Exercise:
Could you output, exactly and with nothing else, every line from the one that contains "material 3.394 W/(m·K)" through the last line of the listing below?

Data provided:
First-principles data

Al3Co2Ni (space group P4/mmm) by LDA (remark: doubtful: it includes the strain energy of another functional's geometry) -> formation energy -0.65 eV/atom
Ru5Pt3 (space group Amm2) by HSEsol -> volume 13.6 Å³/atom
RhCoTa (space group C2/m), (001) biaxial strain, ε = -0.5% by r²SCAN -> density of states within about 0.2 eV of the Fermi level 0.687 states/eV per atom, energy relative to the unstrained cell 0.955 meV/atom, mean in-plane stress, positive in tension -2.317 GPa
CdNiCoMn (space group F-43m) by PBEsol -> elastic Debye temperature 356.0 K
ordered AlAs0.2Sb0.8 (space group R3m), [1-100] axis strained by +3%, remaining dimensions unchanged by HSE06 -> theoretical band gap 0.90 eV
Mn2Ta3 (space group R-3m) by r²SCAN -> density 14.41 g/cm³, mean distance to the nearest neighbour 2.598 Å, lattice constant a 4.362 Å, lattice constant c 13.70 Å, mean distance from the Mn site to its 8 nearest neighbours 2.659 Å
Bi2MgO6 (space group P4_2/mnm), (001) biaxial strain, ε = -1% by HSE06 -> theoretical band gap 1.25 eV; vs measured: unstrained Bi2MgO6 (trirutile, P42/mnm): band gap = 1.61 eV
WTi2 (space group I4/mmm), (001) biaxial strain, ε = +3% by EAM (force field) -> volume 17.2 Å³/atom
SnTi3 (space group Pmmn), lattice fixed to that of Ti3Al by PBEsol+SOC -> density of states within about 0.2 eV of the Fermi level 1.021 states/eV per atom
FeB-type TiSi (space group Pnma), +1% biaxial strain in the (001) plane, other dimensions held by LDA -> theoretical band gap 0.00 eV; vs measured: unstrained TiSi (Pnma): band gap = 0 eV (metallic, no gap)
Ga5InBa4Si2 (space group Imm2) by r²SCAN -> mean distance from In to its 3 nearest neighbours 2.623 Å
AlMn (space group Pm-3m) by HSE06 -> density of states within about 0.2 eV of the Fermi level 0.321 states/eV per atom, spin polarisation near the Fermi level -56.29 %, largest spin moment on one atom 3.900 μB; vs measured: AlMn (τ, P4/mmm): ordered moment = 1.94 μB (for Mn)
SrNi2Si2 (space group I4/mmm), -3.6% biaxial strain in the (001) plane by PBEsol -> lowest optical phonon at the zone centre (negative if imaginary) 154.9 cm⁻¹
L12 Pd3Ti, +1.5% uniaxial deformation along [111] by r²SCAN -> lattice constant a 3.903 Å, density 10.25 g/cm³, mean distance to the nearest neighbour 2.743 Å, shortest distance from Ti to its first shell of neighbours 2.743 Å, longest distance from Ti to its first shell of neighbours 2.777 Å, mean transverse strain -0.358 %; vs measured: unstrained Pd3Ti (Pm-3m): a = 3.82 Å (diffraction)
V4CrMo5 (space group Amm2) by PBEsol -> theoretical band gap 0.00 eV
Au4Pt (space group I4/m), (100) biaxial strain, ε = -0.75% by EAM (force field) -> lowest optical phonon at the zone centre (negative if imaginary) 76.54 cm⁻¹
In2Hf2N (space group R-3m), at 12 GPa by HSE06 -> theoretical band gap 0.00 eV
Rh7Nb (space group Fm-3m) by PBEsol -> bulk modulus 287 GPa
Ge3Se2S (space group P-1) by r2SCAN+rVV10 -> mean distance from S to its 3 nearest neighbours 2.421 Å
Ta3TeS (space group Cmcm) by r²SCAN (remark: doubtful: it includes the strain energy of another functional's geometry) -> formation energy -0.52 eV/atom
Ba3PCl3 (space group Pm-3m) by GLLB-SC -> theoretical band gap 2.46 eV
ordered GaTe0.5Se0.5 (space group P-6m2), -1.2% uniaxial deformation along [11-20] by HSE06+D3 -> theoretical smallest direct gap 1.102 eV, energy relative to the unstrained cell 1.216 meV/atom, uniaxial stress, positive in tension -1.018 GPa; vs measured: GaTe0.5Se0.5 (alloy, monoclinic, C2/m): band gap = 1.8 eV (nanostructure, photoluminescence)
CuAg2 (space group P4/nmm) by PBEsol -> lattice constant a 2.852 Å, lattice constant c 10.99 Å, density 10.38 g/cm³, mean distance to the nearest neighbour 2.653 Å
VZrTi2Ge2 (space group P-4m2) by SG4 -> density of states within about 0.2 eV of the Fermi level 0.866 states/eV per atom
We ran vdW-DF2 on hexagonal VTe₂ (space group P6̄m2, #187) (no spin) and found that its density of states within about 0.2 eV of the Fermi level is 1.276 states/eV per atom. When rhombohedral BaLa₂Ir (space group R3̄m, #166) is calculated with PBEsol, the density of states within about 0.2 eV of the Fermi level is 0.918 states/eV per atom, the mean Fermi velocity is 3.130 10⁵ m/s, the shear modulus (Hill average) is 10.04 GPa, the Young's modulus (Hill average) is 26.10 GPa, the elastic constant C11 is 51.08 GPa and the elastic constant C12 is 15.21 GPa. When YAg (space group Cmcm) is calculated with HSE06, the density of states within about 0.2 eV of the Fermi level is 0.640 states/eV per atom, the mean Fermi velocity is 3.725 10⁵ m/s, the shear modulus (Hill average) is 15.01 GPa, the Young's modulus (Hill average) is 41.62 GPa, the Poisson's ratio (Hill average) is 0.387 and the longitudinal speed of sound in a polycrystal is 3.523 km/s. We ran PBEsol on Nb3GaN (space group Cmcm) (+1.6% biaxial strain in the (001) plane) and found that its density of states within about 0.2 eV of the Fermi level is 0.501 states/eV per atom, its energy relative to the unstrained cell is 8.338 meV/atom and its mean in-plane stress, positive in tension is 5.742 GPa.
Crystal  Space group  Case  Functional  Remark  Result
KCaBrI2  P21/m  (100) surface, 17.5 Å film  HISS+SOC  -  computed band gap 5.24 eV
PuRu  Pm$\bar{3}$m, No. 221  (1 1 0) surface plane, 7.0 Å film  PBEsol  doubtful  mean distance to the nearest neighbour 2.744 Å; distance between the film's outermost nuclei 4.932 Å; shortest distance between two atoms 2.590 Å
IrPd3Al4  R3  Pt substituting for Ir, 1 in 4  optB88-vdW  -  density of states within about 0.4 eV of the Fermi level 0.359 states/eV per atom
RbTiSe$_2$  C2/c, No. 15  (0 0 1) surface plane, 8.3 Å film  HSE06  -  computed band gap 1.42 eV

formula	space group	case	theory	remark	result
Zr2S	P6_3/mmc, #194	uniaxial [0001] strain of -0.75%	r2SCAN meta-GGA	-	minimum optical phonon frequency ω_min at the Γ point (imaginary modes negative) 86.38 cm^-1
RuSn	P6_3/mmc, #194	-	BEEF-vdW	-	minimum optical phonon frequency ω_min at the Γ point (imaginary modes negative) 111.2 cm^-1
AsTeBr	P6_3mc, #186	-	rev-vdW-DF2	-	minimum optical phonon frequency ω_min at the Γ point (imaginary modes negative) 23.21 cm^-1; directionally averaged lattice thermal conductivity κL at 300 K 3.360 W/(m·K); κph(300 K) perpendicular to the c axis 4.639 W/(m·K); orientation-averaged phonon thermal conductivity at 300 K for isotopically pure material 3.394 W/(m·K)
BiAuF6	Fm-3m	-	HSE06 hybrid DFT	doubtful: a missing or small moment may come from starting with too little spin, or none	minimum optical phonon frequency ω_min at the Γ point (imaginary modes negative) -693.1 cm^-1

Solution to this exercise:
AsTeBr	P6_3mc, #186	-	rev-vdW-DF2	-	minimum optical phonon frequency ω_min at the Γ point (imaginary modes negative) 23.21 cm^-1; directionally averaged lattice thermal conductivity κL at 300 K 3.360 W/(m·K); κph(300 K) perpendicular to the c axis 4.639 W/(m·K); orientation-averaged phonon thermal conductivity at 300 K for isotopically pure material 3.394 W/(m·K)
BiAuF6	Fm-3m	-	HSE06 hybrid DFT	doubtful: a missing or small moment may come from starting with too little spin, or none	minimum optical phonon frequency ω_min at the Γ point (imaginary modes negative) -693.1 cm^-1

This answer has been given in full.